[Description of the task]: Scan the entries for the word "niobium" and report how many lines contain it, as a number with no other words.

##### Data for this task

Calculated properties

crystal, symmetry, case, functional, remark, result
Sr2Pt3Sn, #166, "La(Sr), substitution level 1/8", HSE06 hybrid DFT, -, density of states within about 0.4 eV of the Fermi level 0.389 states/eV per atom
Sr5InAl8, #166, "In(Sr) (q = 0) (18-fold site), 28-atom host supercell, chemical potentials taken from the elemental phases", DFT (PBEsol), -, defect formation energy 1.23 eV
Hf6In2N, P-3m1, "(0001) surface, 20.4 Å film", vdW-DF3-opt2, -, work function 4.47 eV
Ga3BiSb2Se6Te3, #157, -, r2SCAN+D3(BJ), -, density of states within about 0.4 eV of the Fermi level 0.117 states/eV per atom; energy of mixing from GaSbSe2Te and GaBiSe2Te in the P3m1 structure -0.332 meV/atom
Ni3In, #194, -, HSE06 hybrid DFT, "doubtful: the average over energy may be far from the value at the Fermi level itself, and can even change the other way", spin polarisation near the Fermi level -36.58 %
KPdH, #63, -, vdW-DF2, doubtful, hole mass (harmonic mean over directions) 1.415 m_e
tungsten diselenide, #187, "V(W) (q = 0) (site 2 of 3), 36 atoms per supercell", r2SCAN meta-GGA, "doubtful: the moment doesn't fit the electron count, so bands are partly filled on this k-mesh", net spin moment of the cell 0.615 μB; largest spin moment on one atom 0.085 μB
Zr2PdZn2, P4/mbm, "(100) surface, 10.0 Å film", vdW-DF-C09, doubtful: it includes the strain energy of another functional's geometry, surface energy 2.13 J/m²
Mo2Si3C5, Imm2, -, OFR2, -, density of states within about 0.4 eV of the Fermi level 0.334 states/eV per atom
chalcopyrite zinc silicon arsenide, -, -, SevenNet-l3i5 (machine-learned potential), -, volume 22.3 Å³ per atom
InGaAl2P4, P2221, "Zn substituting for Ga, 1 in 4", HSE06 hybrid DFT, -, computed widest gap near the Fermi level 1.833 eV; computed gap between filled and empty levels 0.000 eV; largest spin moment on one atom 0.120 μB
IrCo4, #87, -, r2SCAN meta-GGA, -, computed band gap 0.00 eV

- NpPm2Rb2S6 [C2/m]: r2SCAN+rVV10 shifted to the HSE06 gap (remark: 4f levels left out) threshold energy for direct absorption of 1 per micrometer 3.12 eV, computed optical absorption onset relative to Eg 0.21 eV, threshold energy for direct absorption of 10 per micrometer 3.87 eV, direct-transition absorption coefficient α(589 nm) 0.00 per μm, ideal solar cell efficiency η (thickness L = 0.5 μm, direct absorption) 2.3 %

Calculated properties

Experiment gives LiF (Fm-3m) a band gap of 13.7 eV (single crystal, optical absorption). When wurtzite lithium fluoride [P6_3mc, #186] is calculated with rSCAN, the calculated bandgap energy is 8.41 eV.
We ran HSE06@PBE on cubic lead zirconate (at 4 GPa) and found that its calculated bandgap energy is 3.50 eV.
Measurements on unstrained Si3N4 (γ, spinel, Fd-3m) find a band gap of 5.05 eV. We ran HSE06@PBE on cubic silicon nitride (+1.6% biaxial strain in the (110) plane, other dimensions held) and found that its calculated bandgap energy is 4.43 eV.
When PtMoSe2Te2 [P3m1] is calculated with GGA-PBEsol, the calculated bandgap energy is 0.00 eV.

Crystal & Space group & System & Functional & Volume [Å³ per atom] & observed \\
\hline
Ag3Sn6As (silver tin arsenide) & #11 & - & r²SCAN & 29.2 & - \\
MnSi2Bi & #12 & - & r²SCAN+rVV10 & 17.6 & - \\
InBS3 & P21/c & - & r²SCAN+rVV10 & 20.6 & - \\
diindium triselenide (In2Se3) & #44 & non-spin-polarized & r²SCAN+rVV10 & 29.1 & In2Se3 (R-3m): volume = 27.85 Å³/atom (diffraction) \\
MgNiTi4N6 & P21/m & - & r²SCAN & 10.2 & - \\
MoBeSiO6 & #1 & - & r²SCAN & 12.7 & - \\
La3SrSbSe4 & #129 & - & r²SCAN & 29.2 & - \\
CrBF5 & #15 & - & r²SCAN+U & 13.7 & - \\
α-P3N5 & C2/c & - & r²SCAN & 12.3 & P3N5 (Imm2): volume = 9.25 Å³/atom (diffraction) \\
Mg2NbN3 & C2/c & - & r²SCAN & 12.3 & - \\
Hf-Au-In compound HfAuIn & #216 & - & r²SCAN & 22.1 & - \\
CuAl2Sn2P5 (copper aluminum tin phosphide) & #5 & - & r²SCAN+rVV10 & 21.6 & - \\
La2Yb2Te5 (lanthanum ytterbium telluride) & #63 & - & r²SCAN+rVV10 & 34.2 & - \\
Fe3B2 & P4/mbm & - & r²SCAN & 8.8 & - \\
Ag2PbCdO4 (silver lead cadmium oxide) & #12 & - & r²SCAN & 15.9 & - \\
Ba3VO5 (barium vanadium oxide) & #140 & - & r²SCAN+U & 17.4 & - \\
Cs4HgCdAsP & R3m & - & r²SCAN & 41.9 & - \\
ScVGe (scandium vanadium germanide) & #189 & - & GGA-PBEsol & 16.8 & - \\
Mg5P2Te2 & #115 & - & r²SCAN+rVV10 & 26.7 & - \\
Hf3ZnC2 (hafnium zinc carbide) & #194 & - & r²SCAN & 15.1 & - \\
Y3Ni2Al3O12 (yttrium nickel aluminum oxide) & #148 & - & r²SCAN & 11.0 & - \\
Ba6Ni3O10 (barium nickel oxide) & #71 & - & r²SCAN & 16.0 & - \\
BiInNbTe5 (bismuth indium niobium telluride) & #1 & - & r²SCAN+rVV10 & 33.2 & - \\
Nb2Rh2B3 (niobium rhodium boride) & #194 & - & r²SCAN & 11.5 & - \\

##########
##### Data for this task

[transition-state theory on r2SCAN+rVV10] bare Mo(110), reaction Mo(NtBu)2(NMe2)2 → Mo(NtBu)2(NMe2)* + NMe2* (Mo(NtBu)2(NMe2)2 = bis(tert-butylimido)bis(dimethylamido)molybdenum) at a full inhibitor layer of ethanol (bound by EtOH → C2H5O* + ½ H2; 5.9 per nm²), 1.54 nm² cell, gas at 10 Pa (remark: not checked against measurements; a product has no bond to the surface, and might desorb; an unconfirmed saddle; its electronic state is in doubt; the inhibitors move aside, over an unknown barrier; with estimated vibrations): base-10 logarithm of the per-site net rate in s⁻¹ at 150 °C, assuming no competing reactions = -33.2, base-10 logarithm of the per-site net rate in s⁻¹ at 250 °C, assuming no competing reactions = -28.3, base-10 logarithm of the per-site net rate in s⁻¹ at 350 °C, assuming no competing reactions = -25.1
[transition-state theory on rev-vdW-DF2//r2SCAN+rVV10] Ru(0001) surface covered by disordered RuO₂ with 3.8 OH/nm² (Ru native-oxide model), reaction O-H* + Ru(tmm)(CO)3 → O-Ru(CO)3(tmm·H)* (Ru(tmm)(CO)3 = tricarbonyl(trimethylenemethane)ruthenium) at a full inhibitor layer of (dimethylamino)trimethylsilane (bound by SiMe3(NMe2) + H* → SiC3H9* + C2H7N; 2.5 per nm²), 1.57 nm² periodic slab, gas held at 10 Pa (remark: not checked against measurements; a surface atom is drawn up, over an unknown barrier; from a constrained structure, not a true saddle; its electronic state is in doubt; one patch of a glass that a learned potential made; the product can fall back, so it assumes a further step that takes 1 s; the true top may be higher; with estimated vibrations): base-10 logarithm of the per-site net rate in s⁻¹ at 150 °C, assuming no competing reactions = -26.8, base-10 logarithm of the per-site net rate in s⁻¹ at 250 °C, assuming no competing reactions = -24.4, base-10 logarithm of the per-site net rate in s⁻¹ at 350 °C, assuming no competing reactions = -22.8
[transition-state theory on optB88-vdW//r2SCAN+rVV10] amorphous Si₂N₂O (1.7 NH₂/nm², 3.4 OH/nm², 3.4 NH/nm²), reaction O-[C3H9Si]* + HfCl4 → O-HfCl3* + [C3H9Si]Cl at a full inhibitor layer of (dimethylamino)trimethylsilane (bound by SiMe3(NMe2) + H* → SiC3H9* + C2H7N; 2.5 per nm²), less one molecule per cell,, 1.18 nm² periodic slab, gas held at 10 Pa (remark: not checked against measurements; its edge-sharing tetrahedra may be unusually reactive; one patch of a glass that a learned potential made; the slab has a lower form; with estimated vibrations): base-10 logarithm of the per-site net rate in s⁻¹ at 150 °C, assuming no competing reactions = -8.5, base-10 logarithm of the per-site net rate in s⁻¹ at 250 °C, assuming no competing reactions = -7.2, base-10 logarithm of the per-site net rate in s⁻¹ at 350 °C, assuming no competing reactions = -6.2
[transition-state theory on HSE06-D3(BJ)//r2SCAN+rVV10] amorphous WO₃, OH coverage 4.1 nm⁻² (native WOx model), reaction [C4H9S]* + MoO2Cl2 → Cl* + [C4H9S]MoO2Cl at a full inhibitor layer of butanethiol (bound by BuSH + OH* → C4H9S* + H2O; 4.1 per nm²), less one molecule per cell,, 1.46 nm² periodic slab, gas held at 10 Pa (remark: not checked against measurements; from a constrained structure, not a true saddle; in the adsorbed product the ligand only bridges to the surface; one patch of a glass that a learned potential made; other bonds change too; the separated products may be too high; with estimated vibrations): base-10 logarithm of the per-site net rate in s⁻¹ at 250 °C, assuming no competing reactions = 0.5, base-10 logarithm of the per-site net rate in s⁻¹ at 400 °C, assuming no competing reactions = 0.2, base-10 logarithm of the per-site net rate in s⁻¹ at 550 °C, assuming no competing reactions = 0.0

##########
##### Data for this task

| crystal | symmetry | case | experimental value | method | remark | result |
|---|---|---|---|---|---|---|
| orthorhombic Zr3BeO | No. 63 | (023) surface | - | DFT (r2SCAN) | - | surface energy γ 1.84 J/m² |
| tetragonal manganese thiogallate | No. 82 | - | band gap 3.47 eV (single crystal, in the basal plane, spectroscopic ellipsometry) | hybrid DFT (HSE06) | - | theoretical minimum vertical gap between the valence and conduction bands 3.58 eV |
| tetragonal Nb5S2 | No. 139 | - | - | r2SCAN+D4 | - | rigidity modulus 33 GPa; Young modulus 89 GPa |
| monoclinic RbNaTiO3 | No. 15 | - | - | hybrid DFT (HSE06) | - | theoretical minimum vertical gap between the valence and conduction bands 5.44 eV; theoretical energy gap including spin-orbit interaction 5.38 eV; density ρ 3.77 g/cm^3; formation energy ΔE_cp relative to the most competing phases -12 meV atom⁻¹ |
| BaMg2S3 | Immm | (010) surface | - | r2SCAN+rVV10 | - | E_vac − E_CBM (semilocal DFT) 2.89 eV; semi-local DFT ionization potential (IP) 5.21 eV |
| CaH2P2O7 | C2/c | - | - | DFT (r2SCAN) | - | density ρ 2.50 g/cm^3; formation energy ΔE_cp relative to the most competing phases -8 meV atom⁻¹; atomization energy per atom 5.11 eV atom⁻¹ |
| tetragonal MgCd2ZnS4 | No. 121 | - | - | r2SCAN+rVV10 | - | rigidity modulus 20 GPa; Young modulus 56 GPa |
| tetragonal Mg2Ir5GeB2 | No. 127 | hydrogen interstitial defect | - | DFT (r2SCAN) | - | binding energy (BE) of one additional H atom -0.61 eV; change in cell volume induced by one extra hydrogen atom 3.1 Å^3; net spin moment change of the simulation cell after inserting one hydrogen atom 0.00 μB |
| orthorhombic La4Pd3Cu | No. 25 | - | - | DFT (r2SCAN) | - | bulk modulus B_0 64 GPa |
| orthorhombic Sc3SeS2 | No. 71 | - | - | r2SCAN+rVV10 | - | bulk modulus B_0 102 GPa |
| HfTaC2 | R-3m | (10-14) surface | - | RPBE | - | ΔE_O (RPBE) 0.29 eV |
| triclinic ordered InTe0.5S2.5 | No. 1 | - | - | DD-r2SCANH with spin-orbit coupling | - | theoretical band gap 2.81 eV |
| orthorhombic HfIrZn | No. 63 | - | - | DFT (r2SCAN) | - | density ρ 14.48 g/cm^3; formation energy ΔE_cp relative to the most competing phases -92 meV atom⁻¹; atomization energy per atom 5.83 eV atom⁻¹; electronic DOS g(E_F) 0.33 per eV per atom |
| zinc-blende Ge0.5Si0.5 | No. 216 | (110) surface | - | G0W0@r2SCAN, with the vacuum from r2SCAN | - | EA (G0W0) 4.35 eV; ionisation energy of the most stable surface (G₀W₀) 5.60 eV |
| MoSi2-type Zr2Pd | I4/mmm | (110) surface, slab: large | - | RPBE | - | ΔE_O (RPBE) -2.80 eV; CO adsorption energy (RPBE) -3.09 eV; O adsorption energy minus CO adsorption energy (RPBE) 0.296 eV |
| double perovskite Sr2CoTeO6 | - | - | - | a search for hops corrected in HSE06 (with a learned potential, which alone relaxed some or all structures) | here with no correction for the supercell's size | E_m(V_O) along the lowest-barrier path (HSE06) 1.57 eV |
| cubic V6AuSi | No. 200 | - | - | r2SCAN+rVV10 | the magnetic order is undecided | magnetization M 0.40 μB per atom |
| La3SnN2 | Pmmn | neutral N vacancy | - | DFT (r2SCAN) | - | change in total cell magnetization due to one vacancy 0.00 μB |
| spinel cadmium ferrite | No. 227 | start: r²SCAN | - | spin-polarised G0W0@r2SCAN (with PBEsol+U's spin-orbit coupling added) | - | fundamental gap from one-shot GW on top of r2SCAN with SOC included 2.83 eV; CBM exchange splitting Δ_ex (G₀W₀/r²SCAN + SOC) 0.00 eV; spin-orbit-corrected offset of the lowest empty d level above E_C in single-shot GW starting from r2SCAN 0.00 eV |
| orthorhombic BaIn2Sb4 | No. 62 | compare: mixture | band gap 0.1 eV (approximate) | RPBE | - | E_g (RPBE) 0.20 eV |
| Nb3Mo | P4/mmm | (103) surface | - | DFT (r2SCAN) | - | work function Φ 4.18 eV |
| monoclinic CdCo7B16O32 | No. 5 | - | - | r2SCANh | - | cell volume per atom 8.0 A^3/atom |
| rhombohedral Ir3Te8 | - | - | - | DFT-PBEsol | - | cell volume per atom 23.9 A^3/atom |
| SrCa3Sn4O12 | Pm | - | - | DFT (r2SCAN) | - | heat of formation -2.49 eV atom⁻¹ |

##########

[Task result]: 2